Search code examples
pythonjsonloopsscikit-learnpipeline

Loading Scikit-Learn Pipeline Steps from JSON


I am a newbie to Python and ML, so please bear with me.

I’m trying to programmatically generate scikit-learn pipeline steps based on parameters in a JSON file.

The Parameters are as follows:

{
    "scaler": ["STAN", "MINMAX", "MAXABS", "ROBUST", "PT"],
    "imbalance": ["SMOTE", "RUS", "SMOTEENN"],
    "classifier": ["SVM", "RF", "GBC"]
}

I’m trying to loop through each of the lists, starting with the scaler and adding pipeline steps with each iteration. The goal is to have one pipeline for each possible combination.

The following loops will provide me with the some output:

complete_pipelines = []
pipeline_steps = []
for scaler in scalerList:
    pipeline_steps.append(scaler)

    for imbalancer in imbalancerList:
        pipeline_steps.append(imbalancer)

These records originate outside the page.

{"compound": "CaHBr", "space_group": "P63/mmc", "system": "on the lattice of CaHI", "method": "GGA-PBE", "lowest optical phonon at the zone centre (negative if imaginary) [cm⁻¹]": -61.19, "mean electronic relative permittivity": 3.878}
{"compound": "Ni-Cu compound NiCu", "space_group": "C2/m", "method": "EAM (force field)", "volume [Å³/atom]": 11.3}
{"compound": "GeSi2C3", "space_group": "P6_3mc", "system": "using the SnSi2C3 cell parameters", "method": "GGA-PBEsol", "bulk modulus [GPa]": 128}
{"compound": "Ti-Ta-Mo compound TiTa3Mo4", "space_group": "Cmm2", "system": "(010) biaxial strain, ε∥ = +1%, ε⊥ = 0", "method": "r2SCAN meta-GGA", "calculated band gap [eV]": 0.00}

Computed values

r2SCAN with HSE06 band edges predicts that a S vacancy (V<sub>S</sub>) in SrCuSF (space group P4/nmm, No. 129) (in the growth that favours it most) has a formation energy with Fermi level in mid gap of 2.36 eV.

DFT results

## Sr2GeO4 in P2_1/c
r2SCAN results
volume: 14.9 Å³/atom

## NbGe3 in P2_1/c
r2SCAN results
density: 6.80 g/cm³
energy above competing phases: 89 meV/atom
cohesive energy: 4.68 eV/atom
states at Fermi level: 0.18 per eV per atom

With LDA, we obtain for Sn3Si5 (R3m) a volume of 24.6 Å³ per atom. Calculations on CSi3 (No. 156) with GFN1-xTB (tight binding) yield a volume of 16.3 Å³ per atom. Calculations on TaWSSe3 (No. 156) (uniaxial strain ∥ [11-20]: -2%) with PBE+D3(BJ) yield a volume of 19.7 Å³ per atom. With LDA, we obtain for LaYO3 (lanthanum yttriate) (No. 164) (biaxially strained by -0.8% in the (0001) plane) a volume of 14.1 Å³ per atom.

DFT results

Task: estimate the r2SCAN result for CrRu2Rh6 (C2/m) (+2.4% biaxial strain parallel to (001), zero out-of-plane strain) (remark: doubtful).
Answer: strain energy per atom 30.73 meV atom⁻¹

Q: What does r2SCAN give for GeSc2S4 (C2/m)?
A: The density ρ is 3.189 g/cc, the average nearest-neighbour interatomic distance is 2.556 Å, the length of lattice vector a is 13.97 Å, the cell parameter along the b axis is 3.732 Å, the unit cell dimension c is 6.456 Å and the angle between the a and c axes of the conventional cell is 115.9 °.

Task: estimate the SevenNet-0 (machine-learned potential) result for KAgHgS2 (P1).
Answer: enthalpy of formation -0.49 eV per atom

Q: What does rev-vdW-DF2 give for In4Ga2Se5S (P3m1) (at 4 gigapascals)?
A: The volume is 24.9 Å³ per atom.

        for classifier in classifierList:
            pipeline_steps.append(classifier)

            if (len(pipeline_steps) == 3):
                complete_pipelines.append(pipeline_steps)
                pipeline_steps = []
                pipeline_steps.append(scaler)
                pipeline_steps.append(imbalancer)

What I am getting with the above method is:

[
  ['STAN', 'SMOTE', 'SVM'], 
  ['STAN', 'SMOTE', 'RF'], 
  ['STAN', 'SMOTE', 'GBC']
]

Which is a start, but what I am looking for is:

[
  [“STAN”, “SMOTE”, “SVM”]
  [“STAN”, “SMOTE”, “RF”]
  [“STAN”, “SMOTE”, “GBC”]
  [“STAN”, “RUS”, “SVM”]
  [“STAN”, “RUS”, “RF”]
  [“STAN”, “RUS”, “GBC”]
  [“STAN”, “SMOTEENN”, “SVM”]
  [“STAN”, “SMOTEENN”, “RF”]
  [“STAN”, “SMOTEENN”, “GBC”]

  [“MINMAX”, “SMOTE”, “SVM”]
  [“MINMAX”, “SMOTE”, “RF”]
  [“MINMAX”, “SMOTE”, “GBC”]
  .
  .
  .
  [“PT”, “SMOTEENN”, “SVM”]
  [“PT”, “SMOTEENN”, “RF”]
  [“PT”, “SMOTEENN”, “GBC”]
]

After these lists are generated I will go through each of the lists and set up the pipelines accordingly. But just getting this to work has already stumped me…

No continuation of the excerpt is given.